Organizations aiming to balance future growth plans with current balance sheet protection can benefit from trade credit insurance as a credit risk mitigation tool that supports their business decisions. Many companies incorporate trade credit insurance into their overall risk management strategy to safeguard against bad debt losses in their accounts receivable portfolios. For multinational companies, trade credit insurance is commonly used to manage B2B-receivables risk-concentration concerns and to facilitate the extension of open credit necessary for cross-border transactions.
What is trade credit insurance?
Trade credit insurance provides a layer of protection for businesses against the risk of nonpayment for goods or services sold on credit, whether in domestic or international markets. This coverage is especially valuable given the complex cash-flow cycles and extended payment terms that many companies face. If a customer or subcontractor fails to pay — often due to insolvency or prolonged default beyond an agreed-upon period — trade credit insurance can provide crucial financial protection, helping businesses maintain stability and continue operations with confidence.
Trade credit insurance provides many benefits, including providing insights into the financial health of new and existing customers by using the insurer's real-time credit intelligence and risk scoring/rating systems and providing an early indication of potential problems.
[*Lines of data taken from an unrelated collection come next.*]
ML-r2SCAN+rVV10 predicts that monoclinic H2HfTe2 (space group C2/m) has an interband ε2 (1.25 eV) of 6.2.

ML-r²SCAN predicts that tetragonal InNbV2 (space group P4/mmm) has an interband ε2 (1.25 eV) of 26.5.

ML-r²SCAN predicts that trigonal GaLa2Zr3 (space group P-3m1) has an interband ε2 (1.25 eV) of 39.9.

ML-r²SCAN predicts that La3Sc2Zn19RhAu12 (space group P3m1) has an interband ε2 (1.25 eV) of 33.4.

ML-r²SCAN gives hexagonal Mg6Sc2Y (space group P6/mmm) an interband ε2 (1.25 eV) of 23.2.

ML-r²SCAN gives orthorhombic Ge2RhYb (space group Immm) an interband ε2 (1.25 eV) of 23.2.

ML-r²SCAN predicts that rhombohedral CaCo9K2 (space group R-3m) has an interband ε2 (1.25 eV) of 23.1.

ML-r²SCAN predicts that La2Zn2Al (space group P4/mbm) has an interband ε2 (1.25 eV) of 32.6.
BeO (112̄0) (P6₃mc) with a Cu₂SnTe₃ (010) (Imm2) overlayer
functional: ML-r2SCAN+rVV10 with HSE06 band edges
remark: this method failed a lab check
n-type SBH: 5.35 eV

Cs₂HgO₂ [I4/mmm]
functional: ML-r²SCAN
m_e*: 1.17 m0

melt-quenched amorphous Se₅₃Ga₃₄As₁₃
functional: ML-r2SCAN with HSE06's shift
remark: a learned potential made the glass; this method failed a lab check
estimated optical gap E_opt from Tauc extrapolation: 1.64 eV

Cl₄CsNiRb [P4/mmm]
functional: ML-r2SCAN+rVV10
B_0: 20.8 GPa

Cd₂Cl₆Cu₆I₈Re [P1̄]
functional: ML-r2SCAN+rVV10
m_e*: 5.7 m0

Al₄La [P4̄m2]
functional: ML-r²SCAN
resistivity ρ at 300 K: 26.2 μΩ cm

CoScTe [Cm], Sc migration by the vacancy mechanism, charge: 2, path: the easiest
functional: ML-r2SCAN+rVV10 on a learned potential's paths
E_m: 1.72 eV

In₀.₅₆₂₅Ga₀.₄₃₇₅As₀.₅P₀.₅–Al₀.₆₈₇₅Ga₀.₃₁₂₅As₀.₇₅Sb₀.₂₅ heterointerface, (001) orientation, at the in-plane lattice constant of InP
functional: ML-HSE06 + spin-orbit coupling
remark: this method failed a lab check
hole barrier from In₀.₅₆₂₅Ga₀.₄₃₇₅As₀.₅P₀.₅ into Al₀.₆₈₇₅Ga₀.₃₁₂₅As₀.₇₅Sb₀.₂₅: -0.12 eV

Approximate values from a learned model for materials that may not exist:

Y9Al3Co8Ir [Fmm2]; ML-DFT (r2SCAN); formation energy from the elements: -0.29 eV atom⁻¹
Mg(0001) bonded to YTaO4(−111) (M′-fergusonite structure); ML-r²SCAN+rVV10 with HSE06 band edges; n-type barrier height: 0.94 eV
monolayer ZrNCl on Fe(110); ML-r²SCAN+rVV10; work of adhesion W_adh for rigid separation: 0.44 J/m2
a-Bi28Te39Se33 (at.%); ML-r²SCAN+rVV10 (remark: a learned potential made the glass); formation energy: -0.15 eV atom⁻¹
CuInW2O8 [C2/c], Fe on In's site; ML-DD-RSH-CAM (remark: further charges may be stable); acceptor ionization energy (0/-): 1.16 eV
La2Lu2Cu5Ag4Rh [R-3m]; ML-DFT (r2SCAN); estimated band gap Eg: 0.00 eV
RbK2Ho(AsSe4)2 [P-3m1]; ML-DFT (r2SCAN); effective mass of holes: 0.98 m_e
Zr2Te3Se3(100) slab [Fdd2]; ML-r²SCAN+rVV10; ionisation energy: 5.04 eV
Ag2BeSnS4 [I-42m], point defect v(Be); ML-r²SCAN+rVV10 with HSE06 band edges (remark: further charges may be stable); acceptor ionization energy (0/-): 0.42 eV
amorphous Ge23Se5Bi72; ML-r²SCAN+rVV10 (remark: a learned potential made the glass); formation energy: 0.07 eV atom⁻¹
BaBe3Ni4Sb [R-3]; ML-hybrid DFT (HSE06); estimated band gap Eg: 0.00 eV
MoSi2(001) on Cu(100), fit 4; ML-r²SCAN+rVV10 (remark: this method failed a lab check); work of separation (WoS): 3.29 J/m2
Ti2VPd [P4/mmm]; ML-DFT (r2SCAN); average linear thermal expansion coefficient at 300 K: 9.3 ppm/°C
Cd4S3Se [Pmm2]; ML-r²SCAN and r²SCAN+rVV10; ion-clamped dielectric constant: 5.74
InAlN (In fraction 0.25)/InGaN (In fraction 0.6875) heterojunction on Al0.5Ga0.5N(10−10); ML-HSE06 with spin–orbit coupling (remark: this method failed a lab check); CBO (In0.6875Ga0.3125N relative to In0.25Al0.75N): -1.13 eV
LaTe/diamond(100) interface; ML-DFT (r2SCAN); interfacial energy σ: 4.16 J/m2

Properties predicted by machine learning for known or invented materials (not simulated directly)

- melt-quenched amorphous Hf₆₀S₂₁Si₁₉: ML-r2SCAN+rVV10 (remark: a learned potential made the glass) ρ 11.03 g/cm^3
- melt-quenched amorphous Sn₀.₄₉Mg₀.₂₃Ga₀.₁₅In₀.₁₃O₁.₆₃: ML-r2SCAN+rVV10 (remark: a learned potential made the glass) ρ 5.90 g/cm^3
- melt-quenched amorphous Y₀.₆₃Si₀.₃₇OxNy (N/(N+O) = 0.3): ML-r2SCAN+rVV10 (remark: a learned potential made the glass) ρ 4.43 g/cm^3
- a-B₁₀Fe₇₄P₁₀Ta₆: ML-r²SCAN (remark: a learned potential made the glass) ρ 8.11 g/cm^3
- melt-quenched amorphous Hf₀.₅₇Te₀.₄₃O₂: ML-r2SCAN+rVV10 (remark: a learned potential made the glass) ρ 7.28 g/cm^3
- melt-quenched amorphous In₀.₇₉Zn₀.₁₁Si₀.₁O₁.₄₉₅: ML-r2SCAN+rVV10 (remark: a learned potential made the glass) ρ 6.36 g/cm^3
- amorphous As88Hf12 oxide: ML-r2SCAN+rVV10 (remark: a learned potential made the glass) ρ 4.57 g/cm^3
- a-Ca₆₅Co₁₆Ti₁₉: ML-r²SCAN (remark: a learned potential made the glass) ρ 2.25 g/cm^3
- melt-quenched amorphous Ge₀.₅₈Zn₀.₄₂O₁.₅₈: ML-r2SCAN+rVV10 (remark: a learned potential made the glass) ρ 4.73 g/cm^3
- amorphous Ni87Hf8Si5: ML-r²SCAN (remark: a learned potential made the glass) ρ 9.75 g/cm^3
- melt-quenched amorphous In₂₁Sb₁₃Se₅₈Si₈: ML-r2SCAN+rVV10 (remark: a learned potential made the glass) ρ 5.00 g/cm^3
- melt-quenched amorphous AlOxNy (N/(N+O) = 0.38): ML-r2SCAN+rVV10 (remark: a learned potential made the glass) ρ 3.09 g/cm^3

A number of risks can be insured under trade credit insurance products, including:
- Nonpayment or late payment
- Customer bankruptcy, insolvency or similar legal status
- Nonpayment following an event outside the control of the buyer or seller
- Negative impact on businesses due to political instability or changes, such as conflicts, regime changes or international policy shifts
- Cancellation of fixed contracts due to pre- and post-delivery risks
- Pre-delivery risks include political violence, war, embargoes and license cancellations.
- Post-delivery coverage includes the fair or unfair call of performance bonds, typically backed by a letter of credit from a financial institution.
Note that insured risks must have a direct link with the delivery of goods or services, otherwise they aren't insurable.
Claims scenario: Closing deals overseas
Claims scenario: The missing company
Did you know?
Bad debts can have a devastating impact on businesses. Replacing lost revenue on the balance sheet requires a significant increase in extra sales. A business with $50K in bad debt and a net profit margin of 4% would need $1.25 million in extra sales to recover the loss, and this number is before taking interest charges into account.

The current climate
Canadian businesses continue to operate in a difficult trading environment against a backdrop of ongoing global economic and political uncertainty. Conflicts and global tensions have led to spikes in global energy prices and transportation routes have been heavily impacted by the attacks in the Red Sea, resulting in extensive diversions.3 Additionally, geopolitical pressures can result in new tariffs, trade barriers and regulatory changes that complicate international trade. These disruptions can also result in longer lead times, increased costs and decreased efficiency, making it challenging for businesses to maintain smooth operations.
We've yet to see the true impact of how recent large business insolvencies have affected suppliers, debtors and customers due to unpaid debts. This effect will be felt throughout the supply chain and take place over many years.
With a new Canadian government and nearly 80 elections held worldwide in 2024, it's difficult to predict the future direction of many countries and the businesses that operate within them. By understanding your business risk profile and investing in solutions such as trade credit insurance, you can help mitigate these exposures and safeguard yourselves against any potential challenges in the future.